|Review: The Inbetweeners Movie|
|Written by Cory Hazlehurst|
|Friday, 02 September 2011 08:22|
Director: Ben Palmer
There's something wonderfully retro about a film version being made of a sitcom. Of all the British sitcoms that have been transferred to the big screen, the vast majority are from the 1970s. The better ones, such as Dad’s Army, Porridge or Steptoe and Son, tended to take the form of extended episodes, featuring the characters in their normal setting.
The writers of The Inbetweeners took the other approach – as Are You Being Served? did – and took their characters on a holiday. To Malia, Crete to be precise, where the protagonists went in search of booze, sex, more booze, and “shooting clunge in a barrel”.

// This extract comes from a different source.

* thermal ALD of MoSi2 on Si-terminated tetragonal MoSi2(112) from Mo(CO)6, then Si2Cl6, then H2, doses: 10 Pa for 2 s then 100 Pa for 10 s then 100 Pa for 10 s, with 5 s purges: a mean-field microkinetic model on rev-vdW-DF2 (worse than guessing on published processes) (remark: this model missed its lab check; the model has no sink for the precursor's carbon, so any that stays limits growth; no growth of MoSi2; that may be false, as this functional puts deposition too far uphill; not yet steady) net Mo growth per cycle (300 °C) 0.00 atoms/nm², net Si growth per cycle (300 °C) 0.0084 atoms/nm²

I’m guessing that if you watch The Inbetweeners on E4, you’ve either watched the film already or are planning to in the next few days. Chances are that the former is true: it’s already broken box office records, and at the time of writing has taken over £27m. For those who haven’t watched The Inbetweeners, it’s about four boys at sixth form college. Its combination of sex jokes and an all-too-real depiction of suburban teenage life saw it become one of E4’s most successful programmes (not a contradiction in terms).
If you're not sure whether to watch the film, you could always watch a couple of episodes on 4OD to try it out for size. Or you could just trust my judgement and give the film a watch. Crucially, the film is funny. Kevin and Perry Go Large it ain’t.
The one-liners come thick and fast (“Why should we go and look at some Greek ruins? We can see them anywhere!”) and most work well enough to keep the audience laughing constantly for 97 minutes. There are also some very funny dance routines that won’t be gracing any trendy nightclubs soon (although if there were any goodness in this world, they would).
Most of the jokes revolve around poo, or sex. Some criticise the film for including some jokes which seem quite sexist, or ill-thought out jokes about homosexuals. Except the film is about four teenage boys, who don’t generally have “progressive” views on gender or sexuality. It’s not exactly meant to be an episode of Come Dine With Me featuring Marcel Proust, Bertrand Russell, Noam Chomsky and Albert Camus (although I would watch that).
But the film sustains interest because you care about the four boys, mainly because you knew (or once were) people like them (the geek, the lovelorn one, the bullshitter and the slow, nice one) at school. The show’s writers have indicated that this will be the last time we see The Inbetweeners on screen, which makes a great deal of sense, given that the actors are now all nearer thirty than twenty. And so the film wisely shows them preparing to move on from college to university - in between the knob gags and turds, there's a bit of poignancy, showing that all the things we liked about the TV series are in the film too.
Will, Simon, Jay and Neil go larger and funnier than Kevin and Perry.